Interview with T. Shanaathanan: Everyday stories from the war zone

Shanaathanan’s The Incomplete Thombu tries to intersperse architecture, art and memory

January 06, 2018 04:15 pm | Updated January 07, 2018 12:35 pm IST

T. Shanaathanan

T. Shanaathanan

As an art educator, T. Shanaathanan has one primary goal. “I want my students to acquire a sophisticated visual language to articulate their own stories, suffering and hope,” says the visual artist based in Jaffna, the most prominent town in Sri Lanka’s war-scarred north.

And this language, he emphasises, should speak to the gallery-centric, museum-backed urban art world. A sort of subaltern voice negotiating and challenging that discourse on art, bred by the prevailing capitalist system.

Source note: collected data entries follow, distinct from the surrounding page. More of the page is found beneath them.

orthorhombic RbHfReN₄ in Pna2₁ / ML-r2SCAN+rVV10 / shear modulus: 18.7 GPa
monoclinic MgSO₄ in P2₁/c / ML-r²SCAN / shear modulus: 51 GPa
LaIn5Ga6Ir3Pd4 in Cmcm / ML-r²SCAN / shear modulus: 51 GPa
monoclinic IrPd₄ZnGe in P2₁ / ML-r²SCAN / shear modulus: 51 GPa
monoclinic Ti₈CuC₄ in C2/m / ML-r²SCAN / shear modulus: 68 GPa
rhombohedral NaLi₂MnAl₃O₇ in R3m / ML-r2SCAN+U / shear modulus: 90 GPa
tetragonal NaSr₁₁Ti₈V₄N₂₄ in P4mm / ML-PBEsol / shear modulus: 55 GPa
CaPt2Zn in P63/mmc / ML-r²SCAN / shear modulus: 41.9 GPa
Nb2Al7Cu5WO4 in R3 / ML-r2SCAN+rVV10 / shear modulus: 86 GPa
orthorhombic CaMg₅Bi₂ in Immm / ML-r²SCAN / shear modulus: 16.1 GPa
rhombohedral Li₂Ti₅B₁₂ in R3̄m / ML-r2SCAN+rVV10 / shear modulus: 103 GPa
Mg4AgZn3 in R-3m / ML-r²SCAN / shear modulus: 28.6 GPa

Approximate values from a learned model for possibly hypothetical materials (not simulated directly).

ML-r²SCAN predicts that Li2Ge2PdRh3 (space group I-42m) has a formation energy of -0.58 eV/atom.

“If we think of art as resistance, then that resistance cannot afford to exist in isolation, in a bubble. It must enter the dominant space, even as it speaks a very different language. But for that, artists from the periphery need a certain aesthetic, an expression,” says the 48-year old, who heads the Art History programme at the Fine Arts Department of the University of Jaffna.

Shanaathanan speaks from experience. As someone who has been exposed to the national and international art scene, he says he has gained a lot in terms of learning and thinking. It began in his student days in India.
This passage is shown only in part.